=== Task directions ===
Return exactly those lines of the material below that fall between the line holding "calculated band gap: 5.29 eV" and the line holding "reactant 0.17 eV |", inclusive.
- - - -
NbRhGe in Pnma
functional: HSE06
calculated band gap: 0.00 eV

C15H17N3O5 in P21
functional: r2SCAN+rVV10
calculated band gap: 4.32 eV

lithium astatide in P6_3mc
functional: HSE06
calculated band gap: 4.11 eV

Hg2CrF2 in P4/mbm
functional: HSE06
calculated band gap: 0.00 eV

GaWMoO6 in Pc
functional: HSE06
calculated band gap: 1.22 eV

AgPdTe2 in Pmma
functional: r2SCAN
calculated band gap: 0.00 eV

Ra2SbI in R-3m
functional: HSE06
calculated band gap: 1.68 eV

NiMnSnSe3 in P2_1/m
functional: HSE06
calculated band gap: 0.16 eV

CaAgF4 in I41/a
functional: HSE06
calculated band gap: 3.03 eV

anti-Ruddlesden-Popper Ca4Sb2O in I4/mmm
functional: GW (G₀W₀@r2SCAN)
calculated band gap: 2.13 eV

K(NH3)OH in C2/m
functional: HSE06
calculated band gap: 5.66 eV

C12H16N2 in P21/c
functional: HSE06
calculated band gap: 6.98 eV

YFe2GeP in I4mm
functional: HSE06
calculated band gap: 0.00 eV

AgCu2GeF8 in P-1
functional: r2SCAN
calculated band gap: 0.00 eV

Yb5Ir3 in P4/ncc
functional: r2SCAN
calculated band gap: 0.00 eV

Ca2ScF7 in P21/c
functional: HSE06
calculated band gap: 9.05 eV

Pr2(CN2)NBr in Cmmm
functional: HSE06
remark: 4f levels left out
calculated band gap: 2.43 eV

La2Ni2In in Cmmm
functional: r2SCAN
calculated band gap: 0.00 eV
measured: La2Ni2In (tetragonal Mo2FeB2 type, P4/mbm): band gap 0 eV (metallic, no gap)

Cs2LiPS4 in P-1
functional: HSE06
calculated band gap: 4.01 eV

Dy2HfS5 in Pnma
functional: r2SCAN
remark: 4f levels left out
calculated band gap: 1.52 eV

NdPmAl2O6 in Imm2
functional: HSE06
remark: 4f levels left out
calculated band gap: 5.29 eV

Mg6Bi2AsN in Fm-3m
functional: HSE06
calculated band gap: 0.75 eV

Mg2FeTa2O8 in C2/c
functional: r2SCAN+U
calculated band gap: 2.64 eV

Eu4AsSe3 in I4/mmm
functional: HSE06
calculated band gap: 0.00 eV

Simulation summary

| Compound | System | Theory | Remark | Result |
|---|---|---|---|---|
| loss of one F atom from adsorbed RuF4 to the Ru(0001) surface, leaving RuF3* and F* | - | rev-vdW-DF2 | this method missed its lab check | activation barrier relative to the adsorbed reactant 0.17 eV |
| reaction CN* → C* + N* on Rh(111) precovered with 5.0 CH3C per nm² | simulation cell of 1.01 nm² in the surface plane | r²SCAN+rVV10//rev-vdW-DF2 | the same calculation in rev-vdW-DF2 missed its lab check on clean surfaces' barriers; the barrier may be too low, as DFT didn't follow the whole path; the slab's lower magnetic state isn't used | activation barrier relative to the adsorbed reactant 1.91 eV; reverse activation barrier from the separately adsorbed products 2.07 eV; ΔE$_{TS}$ relative to the clean surface (gas-phase reference for both) 0.39 eV |
| NiSi(010) surface step CHCHCHCHCH(ad) → CHCHCHCCH(ad) + H(ad) (Ni/Si-terminated, cell edges b < a < c) | - | rev-vdW-DF2 | this method missed its lab check; the surface itself rearranges | activation barrier relative to the adsorbed reactant 1.22 eV |
| reaction MoO(acac)2(OH)* → MoO2(acac)2* + H* on Mo(110) | acac: acetylacetonate | RPBE//rev-vdW-DF2 | the program warned about an electronic state | activation barrier relative to the adsorbed reactant 1.16 eV |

Calculated properties

compound; symmetry; system; theory; remark; result
perovskite BaTiO3 with 1 Sc for Ti and 1 Ta for Ti in 8 formula units; -; lowest arrangement found, stress-free, space group Cm, pseudocubic axes a ≤ b ≤ c; GGA-PBEsol; "not checked against measurements; the cell is polar, so this may be a frozen ferroelectric's response; includes local shifts around the defects"; formal-charge ionic polarization 18.7 μC cm⁻²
- - - -
=== Task response ===
calculated band gap: 5.29 eV

Mg6Bi2AsN in Fm-3m
functional: HSE06
calculated band gap: 0.75 eV

Mg2FeTa2O8 in C2/c
functional: r2SCAN+U
calculated band gap: 2.64 eV

Eu4AsSe3 in I4/mmm
functional: HSE06
calculated band gap: 0.00 eV

Simulation summary

| Compound | System | Theory | Remark | Result |
|---|---|---|---|---|
| loss of one F atom from adsorbed RuF4 to the Ru(0001) surface, leaving RuF3* and F* | - | rev-vdW-DF2 | this method missed its lab check | activation barrier relative to the adsorbed reactant 0.17 eV |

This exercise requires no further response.